Tuesday 19 May 2009

"Who owns culture and who decides?"

Fans, followers and consumers. People who enjoy an activity/product and repeatedly take part in this. There are many things like this that aren't widely experienced enough to have and affect on society. They are not connected enough with other parts of life within that culture, so even though people enjoy these things they remain smaller sub-sections, sub-cultures. Does gaming stretch beyond that? And who decides...
Can the people within the culture declare it to be so or does it depend on an outside view. For gaming would that mean someone who had never played a game or experienced them in any form. Would they be able to understand/see the level of enjoyment that gamers experience, what that world might mean to some people and the work and care by designers that create the games. There are so many sides to the gaming world and not all of them would agree with each other so who is allowed to decide if it is a culture. If someone was to look at everything that games have ever affected and studied this would they be able to give an accurate definition of the culture of gaming, just from looking at articles, books, videos and any other secondary media. I think that it would require a more hands on approach.
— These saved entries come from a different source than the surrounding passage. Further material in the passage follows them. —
DFT results

hexagonal Pd2Ga3 in P63/mmc, #194
functional: r2SCAN
average volume per atom: 17.0 Å^3/atom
r2SCAN predicts that hexagonal LaC₉ (space group P6/mmm, hexagonal) has a volume per atom of 12 Å³ per atom.
HSE06 predicts that hexagonal RbVF₃ (space group P6₃/mmc, hexagonal) has a volume per atom of 17 Å³ per atom. When RbVF3 (Pm-3m) is measured, the volume is 14.63 Å³/atom (diffraction).
r²SCAN+U gives MnSeO3 (space group P-31m) a volume per atom of 19 Å³ per atom. Measurements on MnSeO3 (P21/c) find a volume of 14.76 Å³/atom (293 K, diffraction).
HSE06 predicts that tetragonal CsTl₄F₅ (space group I4̄, tetragonal) has a volume per atom of 29 Å³ per atom.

Computed values

SmRhPb (P-62m) by r²SCAN -> volume 22.5 Å³ per atom
LaSnSbO6 (P6322) by HSE06 -> calculated band gap 4.92 eV
NaEuPO4 (P1) by r²SCAN -> energy of formation -2.81 eV per atom
NaPbBiTe3 (Cm) by r²SCAN+rVV10 -> net moment 0.00 μB per atom
KNb(BO3)2 (R-3m) by HSE06 -> calculated band gap 3.80 eV
Ba2FeO4 (Cmce), double counting: following, kelvin: 600 by PBEsol+DMFT at 600 K -> magnetic ions' share of the states at the poorer edge of that gap 38 %
KSnAs (P63mc) by PBE -> calculated least direct gap 0.45 eV
MnPoBr6 (R3) by r²SCAN+U+rVV10 -> density 4.86 g/cm³, energy above competing phases -11 meV/atom
CrNiP8 (P-31c) by PBE -> volume 14.1 Å³ per atom
Fe3GaAs (P-6m2) by r²SCAN -> largest atomic moment 2.79 μB, magnetisation 1.24 T, size of the spin polarisation at Fermi level 36 %, lead of parallel spins over the best other order 54.2 meV per magnetic atom
NaZnN (Cmme) by r²SCAN -> calculated band gap 1.37 eV
CsMnWBr6 (F-43m) by r²SCAN+rVV10 -> volume 32.2 Å³ per atom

DFT results

Within PET-OMat-S (machine-learned potential), ordered Hf0.8Zr0.2Ag [P4/mmm] is found to have a single-crystal elastic constant C44 of 55.80 GPa and a Poisson's ratio (Voigt–Reuss–Hill average) of 0.399. Within SevenNet-l3i5 (machine-learned potential), ordered In0.5Ga0.5Sb [R-3m] is found to have a single-crystal elastic constant C44 of 20.90 GPa, a Poisson's ratio (Voigt–Reuss–Hill average) of 0.375, a polycrystalline longitudinal sound velocity of 3.159 km/s, a transverse elastic wave velocity in the polycrystal of 1.413 km/s and a Debye temperature from elastic constants of 158.6 K. PdBa2Se [R-3m] was studied in MACE-MPA-0 (machine-learned potential), where its single-crystal elastic constant C44 equals 18.06 GPa, its Poisson's ratio (Voigt–Reuss–Hill average) equals 0.281, its polycrystalline longitudinal sound velocity equals 3.214 km/s, its transverse elastic wave velocity in the polycrystal equals 1.775 km/s and its Debye temperature from elastic constants equals 177.7 K. Within PBEsol+SOC, AgRh2Ge [Fm-3m] is found to have a single-crystal elastic constant C44 of 20.50 GPa, a Poisson's ratio (Voigt–Reuss–Hill average) of 0.439, a polycrystalline longitudinal sound velocity of 4.667 km/s, a transverse elastic wave velocity in the polycrystal of 1.541 km/s and a Debye temperature from elastic constants of 215.2 K.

Simulation summary

compound	space group	case	functional	remark	computed band gap [eV]	experiment
orthorhombic WNbO4	Cmmm	-2.4% uniaxial strain along [100]	DFT (PBE)	-	0.00	-
monoclinic ordered SnSe0.25Te1.75	Pm	on the lattice of W4SeTe7	DFT-LDA	-	0.00	-
zinc-blende YN	-	-	hybrid DFT (HSE06)	-	3.05	YN (Fm-3m): band gap 1.5 eV
rhombohedral LiAgCl2	R-3m	-	LAK	-	3.58	-
tetragonal Mo2N	I4_1/amd	-1% biaxial strain in the (001) plane	DFT (PBEsol)	-	0.00	unstrained Mo2N (phase not stated): band gap 0 eV (a metal, no gap)
rhombohedral In2S3	R-3c	-	DFT-LDA	-	0.32	In2S3 (β, I41/amd): band gap 2.0 eV
La2AlRuO6	P4/mmm	on the lattice of La2TiRuO6	DFT-LDA	-	0.00	-
cubic SnMn3N	Pm-3m	-	DFT (PBEsol)	-	0.00	-
B2 RbI	-	-	HSE06@PBE	-	4.22	RbI (rocksalt, Fm-3m): band gap 6.1 eV
wurtzite CdTe	P63mc	-2% biaxial strain in the (11-20) plane	PBE0	-	2.19	CdTe (wurtzite, P63mc): band gap 1.53 eV (nanostructure, micro-photoluminescence)
orthorhombic RbOH	Cmcm	-	PBE0@PBE	-	5.35	-
orthorhombic ZnCd2S2Se	Imm2	-2.4% uniaxial strain along [010]	HSE06@PBE	-	2.06	-
monoclinic ordered SnS0.5Se1.5	P2/m	+3.6% biaxial strain in the (001) plane, other dimensions held	HSE06@PBE	-	0.98	-
orthorhombic ordered Sn0.5Ge0.5O2	Cmmm	+2% biaxial strain in the (001) plane, other dimensions held	GW (G0W0@PBE)	-	2.09	-
CsCl-type CsBr	-	-	HSE06@PBE	-	5.34	band gap 7.3 eV (CsCl type, mostly low-temperature values)
Cd6S5Se	P3m1	-	DFT (PBEsol)	-	0.74	-
tetragonal InRbS2	I-42d	-	GW (G0W0@PBE)	-	3.19	-
tetragonal ZnBa3P2S	P4/mmm	at 1.5 GPa	PBE+D3(BJ)	-	0.30	-
orthorhombic ordered Na2S0.5Se0.5	Amm2	-	DFT (r2SCAN)	-	2.19	-
Ti3Mo3Al2C4	P3m1	at 2.5 GPa	DFT (PBE)	-	0.00	-
tetragonal ordered Sn0.5Ge0.5O	P4/nmm	-0.8% biaxial strain in the (001) plane	r2SCAN+rVV10	-	0.75	-
monoclinic Sb2Se3	C2/m	-	PBE+D2	doubtful: the gap is so narrow that the bands may be crossed or inverted	0.14	Sb2Se3 (orthorhombic, Pnma): band gap 1.2 eV
rhombohedral Al4NiCu3	R3	-	PW91	-	0.00	-
trigonal Zn2Mg2SSe3	P3m1	+1% biaxial strain in the (0001) plane	GLLB-SC	-	3.25	-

"One way to document cultural heritage and "freeze" it, at least at the moment of capturing it on camera, and thus preserving that moment, is to use digital video. As with text and image "collecting," the ethical dilemma in conducting folkloristic visual recording is determining what is to be recorded, and what approach the fieldworker might take. Since the story does not exist without performance, performance is more significant than the story alone. Barbara Kirshenblatt-Gimblett noted, "Repertoire is passed on through performance. This is different from recording and preserving the repertoire as documentation in an archive" (2004:60). A list is not relevant without the people whose cultural knowledge is catalogued. "It is not easy," she notes, " to treat such manifestations as proxies for persons, even with the recording technologies that can separate performances from performers and consign the repertoire to the archive" (2004:60)."Spring 2008 by Sherman, Sharon R http://findarticles.com/p/articles/mi_qa3732/is_200804/ai_n31109720/pg_6/?tag=content;col1



To me it seems that what's being said here is that it is better to view a culture in it's active form than through secondary media such as film or books. I think that it is important to preserve past cultures and not forget where our current cultures and societies have evolved from, so we should be documenting and studying these cultures, but definitely remain aware of the difference between primary and secondary experience.
Quite often people I know who don't have much contact with the gaming world are much more interested when watching a game being played that just hearing about it.